**Directions for this task:** In the listing below, find the line with "[kg/m³], lab-measured |" and the line with "TaAl3 is a metal, with no forbidden gap.". Repeat those two lines and all lines between them exactly.

Data to use Block Start

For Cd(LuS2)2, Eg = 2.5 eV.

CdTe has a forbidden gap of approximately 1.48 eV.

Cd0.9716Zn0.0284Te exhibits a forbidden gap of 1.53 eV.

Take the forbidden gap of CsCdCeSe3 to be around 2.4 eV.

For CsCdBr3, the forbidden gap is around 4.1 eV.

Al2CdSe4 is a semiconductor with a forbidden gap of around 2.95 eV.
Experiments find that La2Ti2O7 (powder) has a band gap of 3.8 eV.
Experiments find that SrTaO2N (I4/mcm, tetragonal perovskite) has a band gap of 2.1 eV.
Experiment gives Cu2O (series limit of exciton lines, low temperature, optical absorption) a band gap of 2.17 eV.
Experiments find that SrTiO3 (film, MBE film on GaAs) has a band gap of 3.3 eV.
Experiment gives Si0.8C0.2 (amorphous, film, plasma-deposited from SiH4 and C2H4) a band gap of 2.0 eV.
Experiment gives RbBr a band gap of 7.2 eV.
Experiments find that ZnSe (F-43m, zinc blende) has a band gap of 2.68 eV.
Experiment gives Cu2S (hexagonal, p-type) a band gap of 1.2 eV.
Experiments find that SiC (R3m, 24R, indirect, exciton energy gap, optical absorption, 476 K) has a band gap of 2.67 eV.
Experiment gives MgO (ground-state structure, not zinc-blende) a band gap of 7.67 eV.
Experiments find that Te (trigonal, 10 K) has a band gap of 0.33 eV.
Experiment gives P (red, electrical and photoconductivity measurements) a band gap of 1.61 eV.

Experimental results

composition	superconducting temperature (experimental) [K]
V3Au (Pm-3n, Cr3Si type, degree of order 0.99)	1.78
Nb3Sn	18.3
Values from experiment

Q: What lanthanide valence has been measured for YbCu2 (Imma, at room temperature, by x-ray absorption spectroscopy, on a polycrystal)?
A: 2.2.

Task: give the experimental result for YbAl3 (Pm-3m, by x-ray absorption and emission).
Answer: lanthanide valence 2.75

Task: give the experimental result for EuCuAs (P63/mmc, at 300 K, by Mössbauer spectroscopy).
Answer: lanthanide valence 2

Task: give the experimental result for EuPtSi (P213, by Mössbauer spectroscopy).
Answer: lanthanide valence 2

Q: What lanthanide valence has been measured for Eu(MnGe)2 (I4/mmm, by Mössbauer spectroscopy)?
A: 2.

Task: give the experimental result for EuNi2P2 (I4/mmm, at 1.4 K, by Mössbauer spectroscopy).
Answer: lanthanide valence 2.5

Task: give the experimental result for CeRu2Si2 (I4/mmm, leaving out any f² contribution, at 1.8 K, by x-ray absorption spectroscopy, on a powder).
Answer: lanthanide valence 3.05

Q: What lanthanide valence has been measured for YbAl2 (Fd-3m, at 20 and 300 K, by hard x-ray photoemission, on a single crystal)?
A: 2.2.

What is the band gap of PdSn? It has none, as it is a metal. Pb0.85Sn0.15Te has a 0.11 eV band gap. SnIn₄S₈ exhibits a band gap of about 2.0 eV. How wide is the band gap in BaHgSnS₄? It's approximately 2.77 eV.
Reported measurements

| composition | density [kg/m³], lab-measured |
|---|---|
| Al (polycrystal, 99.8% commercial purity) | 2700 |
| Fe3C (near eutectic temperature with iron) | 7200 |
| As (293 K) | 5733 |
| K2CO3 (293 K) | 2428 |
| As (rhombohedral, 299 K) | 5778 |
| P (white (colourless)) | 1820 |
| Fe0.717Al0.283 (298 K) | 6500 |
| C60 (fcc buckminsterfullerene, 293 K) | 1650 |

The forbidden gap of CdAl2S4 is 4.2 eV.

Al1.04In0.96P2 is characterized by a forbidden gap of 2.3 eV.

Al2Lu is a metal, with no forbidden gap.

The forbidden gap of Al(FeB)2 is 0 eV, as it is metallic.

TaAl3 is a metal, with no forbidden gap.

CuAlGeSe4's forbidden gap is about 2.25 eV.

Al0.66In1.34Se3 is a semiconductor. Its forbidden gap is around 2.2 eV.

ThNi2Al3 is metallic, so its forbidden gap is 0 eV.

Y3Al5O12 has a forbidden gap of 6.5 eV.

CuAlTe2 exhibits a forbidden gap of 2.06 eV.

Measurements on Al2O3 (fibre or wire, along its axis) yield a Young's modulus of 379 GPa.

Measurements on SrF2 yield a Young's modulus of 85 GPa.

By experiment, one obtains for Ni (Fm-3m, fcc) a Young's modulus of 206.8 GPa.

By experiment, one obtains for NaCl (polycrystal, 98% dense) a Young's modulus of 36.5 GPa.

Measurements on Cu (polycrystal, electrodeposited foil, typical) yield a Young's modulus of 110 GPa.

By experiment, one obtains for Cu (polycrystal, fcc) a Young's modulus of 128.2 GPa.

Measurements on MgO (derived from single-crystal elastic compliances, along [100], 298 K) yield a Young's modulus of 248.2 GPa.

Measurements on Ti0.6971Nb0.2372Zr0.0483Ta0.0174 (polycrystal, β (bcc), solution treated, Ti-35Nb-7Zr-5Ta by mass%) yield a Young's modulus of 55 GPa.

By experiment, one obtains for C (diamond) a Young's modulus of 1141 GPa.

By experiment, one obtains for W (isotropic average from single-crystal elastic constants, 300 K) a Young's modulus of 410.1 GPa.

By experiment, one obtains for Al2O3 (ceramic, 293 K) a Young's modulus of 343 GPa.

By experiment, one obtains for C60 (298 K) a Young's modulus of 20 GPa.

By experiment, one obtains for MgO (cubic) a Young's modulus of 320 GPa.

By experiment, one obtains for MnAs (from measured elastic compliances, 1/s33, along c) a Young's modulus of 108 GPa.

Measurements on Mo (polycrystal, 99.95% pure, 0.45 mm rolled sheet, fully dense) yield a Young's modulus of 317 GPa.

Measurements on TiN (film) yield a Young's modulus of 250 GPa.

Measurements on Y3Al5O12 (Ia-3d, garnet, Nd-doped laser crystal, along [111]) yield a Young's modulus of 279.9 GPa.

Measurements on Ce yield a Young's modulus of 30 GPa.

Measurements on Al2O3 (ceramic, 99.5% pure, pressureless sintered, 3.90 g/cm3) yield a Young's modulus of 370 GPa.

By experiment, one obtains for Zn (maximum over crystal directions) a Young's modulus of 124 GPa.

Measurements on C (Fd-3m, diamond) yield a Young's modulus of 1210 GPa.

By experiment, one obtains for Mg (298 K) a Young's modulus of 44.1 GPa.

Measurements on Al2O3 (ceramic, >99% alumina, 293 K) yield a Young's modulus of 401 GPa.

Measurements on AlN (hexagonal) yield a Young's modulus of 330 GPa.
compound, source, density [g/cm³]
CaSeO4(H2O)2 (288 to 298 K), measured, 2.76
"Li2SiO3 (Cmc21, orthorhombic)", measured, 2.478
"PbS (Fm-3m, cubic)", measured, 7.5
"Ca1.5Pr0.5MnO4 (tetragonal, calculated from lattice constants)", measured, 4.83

Data to use Block End

**The answer:**
| composition | density [kg/m³], lab-measured |
|---|---|
| Al (polycrystal, 99.8% commercial purity) | 2700 |
| Fe3C (near eutectic temperature with iron) | 7200 |
| As (293 K) | 5733 |
| K2CO3 (293 K) | 2428 |
| As (rhombohedral, 299 K) | 5778 |
| P (white (colourless)) | 1820 |
| Fe0.717Al0.283 (298 K) | 6500 |
| C60 (fcc buckminsterfullerene, 293 K) | 1650 |

The forbidden gap of CdAl2S4 is 4.2 eV.

Al1.04In0.96P2 is characterized by a forbidden gap of 2.3 eV.

Al2Lu is a metal, with no forbidden gap.

The forbidden gap of Al(FeB)2 is 0 eV, as it is metallic.

TaAl3 is a metal, with no forbidden gap.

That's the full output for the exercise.